Questions on the material
**1.** List every email address given in the "Cc:" field of the email header on the sched patch, in the order in which they appear.
**2.** Answer these questions using the email header on the sched patch.
(a) Which IP address appears in square brackets after "Received: from bombadil.infradead.org"?
(b) What date and time, with the UTC offset, does the line starting with "Date:" give?
(c) Which function is named at the end of the subject?

--- Text under study ---

From mboxrd@z Thu Jan  1 00:00:00 1970
Return-Path: <linux-kernel-owner@vger.kernel.org>
Received: (majordomo@vger.kernel.org) by vger.kernel.org via listexpand
	id S1752544AbcFNTm1 (ORCPT <rfc822;w@1wt.eu>);
	Tue, 14 Jun 2016 15:42:27 -0400
Received: from bombadil.infradead.org ([198.137.202.9]:33415 "EHLO
	bombadil.infradead.org" rhost-flags-OK-OK-OK-OK) by vger.kernel.org
	with ESMTP id S1751364AbcFNTm0 (ORCPT
	<rfc822;linux-kernel@vger.kernel.org>);
	Tue, 14 Jun 2016 15:42:26 -0400
Date: Tue, 14 Jun 2016 21:42:17 +0200
From: Peter Zijlstra <peterz@infradead.org>
To: Steven Rostedt <rostedt@goodmis.org>
Cc: LKML <linux-kernel@vger.kernel.org>, Ingo Molnar <mingo@kernel.org>,
        Thomas Gleixner <tglx@linutronix.de>,
        Clark Williams <williams@redhat.com>,
        Andrew Morton <akpm@linux-foundation.org>,
        Nick Piggin <nickpiggin@yahoo.com.au>
Subject: Re: [PATCH] sched: Do not release current rq lock on non contended
 double_lock_balance()

--- Dataset extract ---

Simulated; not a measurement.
{"formula": "C2H4N4O2S2", "space_group": "P2_1/c", "property": "orbital make-up of the electronic states", "method": {"name": "r²SCAN+rVV10, with Löwdin's projections of the states", "program": "our DFT code", "known_error": "In our tests on 61 crystals, our DFT code and VASP agreed within 0.05 eV on a centre and 1 point on a share nine times in ten, but another choice of orbitals often changes a share by 10 to 60% of itself, and typically moves a centre by 0.1 eV, or by 0.3 for an early metal's d and 0.7 for a metal's p."}, "notes": ["Our DFT code projects the states on free atoms' orbitals, made orthogonal by Löwdin's method, and our own script averages over energy, so counts and shares are approximate.", "A shell's centre is the mean energy of the middle 80% of its filled states, over all its element's atoms, and its marks are the means around their 10% and 90% points. Its count includes its share of the bonds, so a formally empty shell has one too.", "Energies are from the valence-band top, and states are counted down to −12 eV. A shell may have gaps between its marks, so its centre is a mean and needn't be a level. Weight in a distant band can pull a mark far out, and the centre too.", "The shares of the highest filled and the lowest empty state are means over any states that are degenerate with them. Those within 0.3 eV can differ, since a flatter band nearby can outweigh that state.", "The rest of the states lies in shells that aren't named, such as most elements' outer s, or in no orbital, as between the atoms.", "The remaining notes are on the crystal's structure and ground state.", "In a crystal of molecules, the gap in r²SCAN+rVV10 was typically 35 to 45% narrower than by G₀W₀ in our tests."], "caution": "Some of these results are doubtful; see the notes after them.", "structure": {"cell": {"a": 7.212, "b": 10.693, "c": 10.507, "beta": 129.4}, "sites": [["C", "4e", 0.0166, 0.2063, 0.1475], ["C", "4e", 0.259, 0.1385, 0.6555], ["H", "4e", 0.0583, 0.6222, 0.2179], ["H", "4e", 0.2239, 0.5686, 0.4221], ["H", "4e", 0.2041, 0.6287, 0.6759], ["H", "4e", 0.3438, 0.5893, 0.8841], ["O", "4e", 0.3271, 0.5643, 0.0581], ["O", "4e", 0.4574, 0.0286, 0.1424], ["N", "4e", 0.0174, 0.7162, 0.492], ["N", "4e", 0.1095, 0.6309, 0.3324], ["N", "4e", 0.1192, 0.1941, 0.5142], ["N", "4e", 0.3196, 0.5721, 0.7791], ["S", "4e", 0.2361, 0.192, 0.8008], ["S", "4e", 0.458, 0.017, 0.6996]], "relaxed_in": "r²SCAN+rVV10", "starting_structure": "a measured one from the Crystallography Open Database"}, "values": {"filled_shells": {"C 2p": {"electrons_per_atom": 2.2, "centre_eV": -5.32, "lower_mark_eV": -9.6, "upper_mark_eV": -1.1}, "H 1s": {"electrons_per_atom": 0.5, "centre_eV": -8.04, "lower_mark_eV": -10.1, "upper_mark_eV": -5.1}, "O 2p": {"electrons_per_atom": 4.8, "centre_eV": -3.79, "lower_mark_eV": -7.3, "upper_mark_eV": -2.2}, "N 2p": {"electrons_per_atom": 3.7, "centre_eV": -4.85, "lower_mark_eV": -9.6, "upper_mark_eV": -0.8}, "S 3p": {"electrons_per_atom": 2.6, "centre_eV": -4.74, "lower_mark_eV": -9.1, "upper_mark_eV": -1.6}}, "shares_within_0.3_eV_of_the_valence_band_top_percent": {"N 2p": 69, "C 2p": 19, "S 3p": 8, "O 2p": 3, "the rest": 1}, "shares_within_0.3_eV_of_the_conduction_band_bottom_percent": {"C 2p": 36, "N 2p": 34, "S 3p": 17, "O 2p": 3, "H 1s": 1, "the rest": 9}, "shares_of_the_highest_filled_state_percent": {"N 2p": 70, "C 2p": 17, "S 3p": 8, "O 2p": 3, "the rest": 1}, "shares_of_the_lowest_empty_state_percent": {"N 2p": 35, "C 2p": 34, "S 3p": 17, "O 2p": 4, "H 1s": 2, "the rest": 9}}, "ground_state": {"method": "r²SCAN+rVV10", "program": "our DFT code", "energy_above_hull_meV_per_atom": 251, "magnetic_order": "none"}, "notes_on_the_results": {"notes": ["What a shell has below the lowest energy that is counted, as in the 2s bands of N, O and F, is left out, so its count can be short. That limit may run through a band here, so the marks and centres of H 1s may depend on it."]}, "run_times": {"this_property": ["Our DFT code, r²SCAN+rVV10 single point with density of states (56 atoms, 36 k-points, 336-point k-mesh for the density of states): 92 s on 16 vCPUs (AMD EPYC)."]}}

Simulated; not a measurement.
{"fragment": "BCl2", "formula": "BCl2", "face": "Cu(111)", "about": "Part of a network of reactions for the thermal atomic layer deposition of Cu on itself. The slab was cut from the crystal at rev-vdW-DF2's lattice (a = 3.608 Å), and is 6.2 Å thick, with its lowest 50% of atoms held. In rev-vdW-DF2's tests of this slab with Cl, CO and an adatom, a finer k-mesh than the energies' moved an energy of adsorption by up to 0.02 eV (1.4%), a wider cell (where the site was the same) by 0.03 eV (2.2%), and more held layers by 0.04 eV (3.0%), where the percentages are of those energies' mean size.", "method": "Plane-wave PAW DFT. rev-vdW-DF2 made the structures and vibrations, from starts that learned potentials proposed, and r²SCAN+rVV10, optB88-vdW and RPBE are single points on those structures. optB88-vdW is close kin to rev-vdW-DF2, so their agreement shows little, and RPBE has no dispersion, so it binds large fragments too weakly. A star marks what is adsorbed. Each fragment is alone in its cell on a clean face, where a film that grows is crowded and rough. Energies are electronic, with no zero-point energy unless they say so. The slab is Cu64, with its lowest 32 atoms held, in a cell of 0.90 nm² by 22.5 Å, with a dipole correction. Its k-mesh is 2×2 shifted for structures and 4×4 shifted for energies, which are extrapolated from a Gaussian smearing of 0.2 eV. Each energy had a search for lower electronic states. rev-vdW-DF2's also tested for a magnet, and the other methods have spin only where it found one. Free molecules and solids were relaxed in rev-vdW-DF2 too, in cells and meshes of their own, and each method has one cutoff for them and the slab. Atoms count as bonded within 1.22 times the sum of their covalent radii plus 0.1 Å, and hollows of different stacking aren't told apart.", "search": "The learned potential PET-MAD relaxed 112 starts, which were made by docking it at random sites. It then tried 64 changes to the lowest. Another learned potential relaxed 144 more starts. DFT relaxed 5 of the proposed structures.", "known_errors": ["Against 9 binding energies of H, O and small molecules on Ru, Rh and Ir, derived from measurements, the mean absolute error was 0.33 eV (29% of the mean size) in rev-vdW-DF2, 0.49 (43%) in r²SCAN+rVV10, 0.33 (29%) in optB88-vdW and 0.29 (25%) in RPBE. In rev-vdW-DF2, all of them were too strong. RPBE's error is mostly that of NH₃ and two alkanes, which it binds too weakly or not at all. In rev-vdW-DF2, 7 differences between them of over 0.2 eV (0.61 on average) were 25% off, and 100% had the right sign. So rev-vdW-DF2 missed our pass mark (0.2 eV and 25%, with differences under 50% off and 85% right in sign). Trends between faces are barely tested. No measured case had a halogen, a precursor or a large ligand, or was on Mo or a compound.", "A random 75 early fragments were searched again, about three times as hard and from another seed. In rev-vdW-DF2 that found a state over 0.1 eV lower (3% of a mean formation energy) in 6 of them, by at most 0.8 eV. The larger ones among them had had about 50 to 65 starts on PET-MAD, where later ones have 112."], "first_starts_that_became_something_else_on_PET-MAD": {"BCl* + Cl*": 6}, "formation_energy_eV": {"reaction": "2 HCl(g) + BH3(g) → BCl2* + 2.5 H2(g)", "rev-vdW-DF2": -1.98, "r²SCAN+rVV10": -2.18, "optB88-vdW": -1.97, "RPBE": -1.07, "range": "1.11 eV, 62% of their mean size (0.21 eV without RPBE)", "signs": "agree"}, "in_rev-vdW-DF2": {"bonded": "B to 2 Cu", "bonds_to_the_slab_Å": {"B2–Cu(s)": [2.11, 2.11]}, "own_bonds_Å": {"Cl1–B2": 1.81, "B2–Cl3": 1.81}, "bader_charge_e": -0.25, "bader_charges_e": {"Cl1": -0.65, "B2": 1.04, "Cl3": -0.65}, "work_function_eV": {"clean": 5.02, "with_it": 5.1}, "d_band_centre_of_the_bonded_atoms_when_clean_eV": -2.44, "largest_move_of_a_slab_atom_Å": 0.06, "wavenumbers_cm-1": "25 34 68 71 141 234 298 662 695", "structure_Å": "Cl1 0.00 0.00 2.71; B2 1.32 -0.76 1.73; Cl3 2.60 -1.50 2.77; Cu(s) 2.02 0.29 0.04; Cu(s) 0.76 -1.89 0.04"}, "run_times": ["a search for a fragment's poses with the learned potential PET-MAD (67 atoms): 364 s on 16 vCPUs (Intel Xeon).", "relaxations with a learned potential, and not DFT (67 atoms): 11 s on one shared H100.", "rev-vdW-DF2 relaxation of a slab, 6 runs (64 to 67 atoms): 33 to 302 s each on 16 vCPUs (AMD EPYC, Intel Xeon).", "rev-vdW-DF2 single point on a slab, with a search for lower electronic states, 3 runs (64 to 67 atoms): 61 to 339 s each on 16 vCPUs (AMD EPYC, Intel Xeon).", "r²SCAN+rVV10 single point on a slab, with a search for lower electronic states, 2 runs (64 to 67 atoms): 156 to 171 s each on 16 vCPUs (AMD EPYC).", "optB88-vdW single point on a slab, with a search for lower electronic states, 2 runs (64 to 67 atoms): 51 to 157 s each on 16 vCPUs (AMD EPYC, Intel Xeon).", "RPBE single point on a slab, with a search for lower electronic states, 2 runs (64 to 67 atoms): 42 to 68 s each on 16 vCPUs (AMD EPYC, Intel Xeon).", "rev-vdW-DF2 force constants of an adsorbate by finite differences in the DFT code (67 atoms): 320 s on 16 vCPUs (AMD EPYC)."]}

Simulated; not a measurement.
{"formula": "SrMnAsO6", "space_group": "P312", "property": "relaxed structure and formation energy", "method": {"name": "r²SCAN+U (U = 1.7 eV on Mn)", "program": "dft", "known_error": "On oxides and halides with a U in our tests, it missed measured formation enthalpies by 0.03 eV per atom and volumes by 1% on average. Its competing phases and elements may have used one too. Put on one zero, their energies agreed within 0.13 meV per atom in nine of ten, but about one magnetic run in fifty ended in another state."}, "notes": ["A learned potential took the relaxation's first steps, and DFT finished it. No distortion of lower symmetry was looked for, except any that an order of spins or orbitals brings, so the crystal may be unstable against one.", "The hull is built from a list of measured and predicted phases of these elements, in the same method. Most of those were relaxed by a learned potential and then loosely by DFT, which in a few left the potential's cell as it was.", "The energies of the metals with a U, and of O₂, F₂ and Cl₂, each have a shift that is fitted to measured formation enthalpies.", "The formation energy is relative to fcc Sr (ferromagnetic in r²SCAN, unlike the real metal; the moments lower that metal by about 8 meV per Sr atom), Mn's fitted energy, black As (not its usual form) and O₂'s fitted energy.", "Our list of phases has no other structure of this formula, so none was compared.", "r²SCAN+U can choose the wrong magnetic order, or give one to a crystal that really has none."], "caution": "Some of these results are doubtful; see the notes after them.", "values": {"formation_energy_eV_per_atom": -1.956, "energy_above_hull_meV_per_atom": 107, "band_gap_eV": 0.0, "states_at_fermi_level_per_eV_per_atom": 0.2, "unenhanced_sommerfeld_coefficient_mJ_per_K2_per_mol_of_atoms": 0.47, "density_g_per_cm3": 4.59, "volume_Å3_per_atom": 12.61, "magnetic_order": "ferromagnetic", "kind_of_order_is_decided_in_this_method": true, "net_moment_μB_per_formula_unit": 2.0, "dimensions_of_bonding": 3, "is_polar": false, "nearest_neighbours_Å": {"As–O": 1.83, "Mn–O": 1.87, "Sr–O": 2.52}, "neighbours": {"Sr": "6 O at 2.52 Å [SrO₆ octahedron, angles 80 to 100°]", "Mn": "6 O at 1.87 Å [MnO₆ octahedron, angles 79 to 99°]", "As": "6 O at 1.83 Å [AsO₆ octahedron, angles 81 to 99°]", "O": "1 As at 1.83 Å, 1 Mn at 1.87 Å (As–O–Mn 100°) and 1 Sr at 2.52 Å"}, "shortest_distances_of_other_pairs_Å": {"Sr–Mn": 3.93}, "lowest_mixture_of_other_formulas": [{"formula": "Sr3(AsO4)2", "space_group": "R-3m", "share_of_atoms": 0.361, "formation_energy_eV_per_atom": -2.61, "structure_is_from": "the Materials Project"}, {"formula": "MnO2", "space_group": "P4_2/mnm", "share_of_atoms": 0.333, "formation_energy_eV_per_atom": -1.836, "structure_is_from": "the Materials Project"}, {"formula": "SrAs2O6", "space_group": "P6_3/mcm", "share_of_atoms": 0.25, "formation_energy_eV_per_atom": -2.033, "structure_is_from": "the Materials Project"}, {"formula": "O2", "share_of_atoms": 0.056}], "energy_above_that_mixture_meV_per_atom": 107}, "structure": {"cell": {"a": 4.905, "c": 5.447}, "sites": [["Sr", "1a", 0, 0, 0], ["Mn", "1d", "1/3", "2/3", 0.5], ["As", "1f", "2/3", "1/3", 0.5], ["O", "6l", 0.3871, 0.0075, 0.3082]], "relaxed_in": "r²SCAN+U (U = 1.7 eV on Mn)", "before_relaxation": {"source": "a calculated one from the Alexandria database", "space_group": "P312", "cell": {"a": 4.997, "c": 5.482}, "sites": [["Sr", "1a", 0, 0, 0], ["Mn", "1d", "1/3", "2/3", 0.5], ["As", "1f", "2/3", "1/3", 0.5], ["O", "6l", 0.386, 0.0088, 0.3063]]}}, "notes_on_the_results": {"notes": ["The states at the Fermi level are averaged over about 0.1 eV. Its bands overlap so little that this average may be what gives it most of them, so they and the Sommerfeld coefficient are only rough.", "Through its 6 O, Sr shares corners with 6 Mn and 6 As. Through its 6 O, Mn shares edges with 3 As, and corners with 6 Sr. Through its 6 O, As shares edges with 3 Mn, and corners with 6 Sr.", "The Mn ions lie on a symmetry axis and, by a rough count from the net moment, may have their d level partly filled, and no run started from a Jahn–Teller distortion that alternates from ion to ion. So r²SCAN+U could have missed a gap that needs such a distortion, or an order of the orbitals or charges.", "Occupations of the d shells' natural orbitals, out of 1 for each spin, with U = 1.7 eV on Mn: Mn, majority 0.99, 0.92 × 2, 0.52 × 2 and minority 0.35 × 2, 0.15 × 2, 0.11.", "The electrons with a U may settle in several states, and this is the lowest that a search found in this cell.", "It has no gap, as the valence and conduction bands overlap, by at least 0.12 eV.", "The crystal comes out as a metal with its U, which suits insulators: a U favours moments, and an order of charges or orbitals that would open a gap can be missed."]}, "run_times": {"relaxation_and_ground_state": ["The learned potential PET-OMat, first guess at the structure, which DFT may not use (9 atoms): 11 s on 4 vCPUs (AMD EPYC).", "r²SCAN+U single point, 21 runs: from 8 s (9 atoms, 4×4×4 k-mesh, spin-polarised, light settings) to 28 s (9 atoms, 96 k-points, spin-polarised) on 4 vCPUs (AMD EPYC), summing to 6.0 min.", "r²SCAN+U single point, 11 runs (spin-polarised): from 11 s (18 atoms, 147 k-points, light settings) to 1.8 min (36 atoms, 196 k-points) on 16 vCPUs (AMD EPYC), summing to 6.2 min.", "r²SCAN+U search for the lowest filling of the orbitals, 2 runs (9 atoms, 3×3×3 k-mesh, spin-polarised, light settings): 10 s each on 4 vCPUs (AMD EPYC).", "r²SCAN+U relaxation, 2 runs (spin-polarised): 19 s (9 atoms, 448 k-points, 6 steps) and 2.0 min (36 atoms, 100 k-points, 7 steps) on 16 vCPUs (AMD EPYC).", "r²SCAN+U single point with band energies, 4 runs (9 atoms, 10×10×10 k-mesh, spin-polarised): from 19 s (bands at 27 k-points) to 55 s (bands at 832 k-points) on 16 vCPUs (AMD EPYC), summing to 2.0 min.", "Together these used 3.2 vCPU-hours."]}}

---

Exercise results
**1.**
linux-kernel@vger.kernel.org
mingo@kernel.org
tglx@linutronix.de
williams@redhat.com
akpm@linux-foundation.org
nickpiggin@yahoo.com.au

**2.**
(a) 198.137.202.9
(b) Tue, 14 Jun 2016 21:42:17 +0200
(c) double_lock_balance()